The Keening Wake

Contemporary voices

Community lament ritual influenced by the keening tradition, Northern Ireland

Interview with Phyllida Anam-Áire by Maeve Gavin, Edinburgh 2017 

Phyllida heard the Caoineadh, keening, as a child in Donegal and went on to use this experience to lead a community lament ritual just days after eight people were shot dead and 19 injured in their local pub in Greysteel, as a revenge attack during The Troubles in Northern Ireland. Phyllida dialled into the local radio calling for Protestants and Catholics – all neighbours, all suffering – to lament their grief and rage together. There was a huge response to her call and the Guildhall in Derry City opened its doors, enabling families and schools from both sides to grieve together. Howls could be heard, along with the musicians playing Londonderry Air, holding the backbone for the crying to be held within. This was not the traditional keening of a graveside led by designated women, it was a community creating a spontaneous ritual, from its own cultural roots, to bear the huge loss of life together.

Singing for the dying in the present day

In the course of this project we have been contacted by groups of women who sing to the dying in Wales, Scotland and North America. This is a very natural thing to do, and can be found both in older place-based cultures and also in modern day self-created groups. A modern group of women with rich diverse backgrounds is undoubtedly different from a tradition that has come down the generations into your hands, and is still active within a geographic community context, that knows, understands and upholds the code and conduct around it. Context is everything as far as culture is concerned.

This said, it has been very heartening to see more and more people taking initiative, using what they have to respond to their community’s needs as people pass over. We are seeing this co-arising of interest in death and mourning traditions in the arts, healing modalities particularly relating to trauma, in institutions such as hospices and at the most essential level of community.

 

We want to recognise that there is a world of difference between singing from the need of a moment and place for song (such as by the deathbed or graveside) and the performance of an artist in a theatrical venue. But we feel there is a natural call and response between these two different cultural contexts, and at their best, when there is integrity, they both have the potential to invigorate each other and strengthen a culture.

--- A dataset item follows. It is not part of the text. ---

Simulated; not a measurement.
{"formula": "Sc3HfIn4", "space_group": "Pmma", "property": "plasma frequency and Fermi velocity", "method": {"name": "r²SCAN", "program": "The DFT code and BoltzTraP2 26.3.1", "known_error": "In our tests on 28 metals, its plasma frequencies missed the measured ones by 13% in the median and were mostly too high, most of all in the magnets Fe and FeSn, at 1.7 and 2.6 times the measured."}, "notes": ["BoltzTraP2 interpolated the bands from 675 irreducible k-points. The sums over the Fermi surface are at 300 K, without spin–orbit coupling. The plasma frequency is Drude's, unscreened. All electrons are taken to have one mean free path λ, which isn't calculated. Correlations that make electrons heavier are left out.", "These are the figures of the magnetic order that is given, and can change much with that order.", "The remaining notes are on the crystal's structure and ground state.", "r²SCAN can give a metal moments that are too large, or that the real one lacks, and can choose the wrong order."], "caution": "The crystal's structure or ground state is in some doubt; see the notes after the results.", "values": {"plasma_frequency_eV": 2.68, "rms_fermi_velocity_1e5_m_per_s": 3.42, "resistivity_times_mean_free_path_1e-16_ohm_m2": 27.0, "lowest_plasma_frequency_eV": 2.42, "highest_plasma_frequency_eV": 2.93, "resistivity_times_mean_free_path_along_best_axis_1e-16_ohm_m2": 24.4, "resistivity_times_mean_free_path_along_worst_axis_1e-16_ohm_m2": 31.9, "spin_polarisation_of_current_percent": -26}, "structure": {"cell": {"a": 10.259, "b": 6.4, "c": 5.381}, "sites": [["Sc", "2a", 0, 0, 0], ["Sc", "2e", 0.25, 0, 0.343], ["Sc", "2f", 0.25, 0.5, 0.3434], ["Hf", "2b", 0, 0.5, 0], ["In", "4h", 0, 0.251, 0.5], ["In", "4k", 0.25, 0.2513, 0.8485]], "relaxed_in": "r²SCAN", "starting_structure": "a calculated one from the Alexandria database"}, "ground_state": {"method": "r²SCAN", "program": "dft", "energy_above_hull_meV_per_atom": 43, "magnetic_order": "ferromagnetic", "kind_of_order_is_decided_in_this_method": false}, "notes_on_the_results": {"notes": ["The plasma frequency is 2.93 eV along b, 2.67 along a and 2.42 along c, with a root mean square of 2.68.", "The resistivity times λ is 24.4 × 10⁻¹⁶ Ω m² along b, 25.9 along a and 31.9 along c, with a harmonic mean of 27.0.", "The mean plasma frequency is 1.63 eV for the majority spin and 2.12 eV for the minority spin, which add in squares. In these sums the two spins have 0.37 and 0.15 states per eV and atom, with root-mean-square velocities of 2.46 and 5.12 × 10⁵ m/s. With one relaxation time, the current's spin polarisation is 26%, in favour of the minority spin.", "The remaining notes are on the crystal's structure and ground state.", "The magnetic order is undecided, since the lowest states are too close to rank with confidence."]}, "run_times": {"this_property": ["r²SCAN single point with band energies, 7 runs (16 atoms, 256 k-points, spin-polarised): from 45 s (bands at 52 k-points) to 2.0 min (bands at 675 k-points) on 16 vCPUs, summing to 9.5 min.", "BoltzTraP2, band interpolation and Boltzmann transport, 4 runs (16 atoms): from 4 s (20 bands, 52 irreducible k-points) to 8 s (23 bands, 675 irreducible k-points) on 4 vCPUs (AMD EPYC), summing to 23 s.", "Together these used 2.6 vCPU-hours."]}}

From the High Caucasus to the Gàidhealtachd

Madge Bray helped an important song ‘Nanebit’ return to its people in the Georgian High Caucasus, and this experience in turn, led her back to her own roots and the keening tradition of the Gàidhealtachd she grew up alongside on the west coast of Scotland. ‘Gàidhealtachd’ refers to the Gaelic speaking areas of Scotland.

Nanebit

Sung by Madge Bray at The Keening Wake Event, Inverness 2018

Nanebit is a Georgian supplication of the Mother Goddess to open the gates of heaven. It would be sung so that the soul could depart. This was also believed to be one of the earlier functions of the Scottish/Irish Caoineadh, not just to mourn the dead but to enable the soul’s journey after death.

An experience with Murdina Macleod, Isle of Lewis

Personal story told by Madge Bray, at the Keening Wake Event, Inverness 2018.

Madge Bray met Murdina Macleod when she was training to be a social worker. Murdina had lost her husband in the sinking of the troop ship ‘Iolaire’ which sank at the entrance to Stornoway harbour as it returned from the First World War on Hogmanay, 1918. The island lost a generation of menfolk that foggy night and no village was left untouched by the tragedy.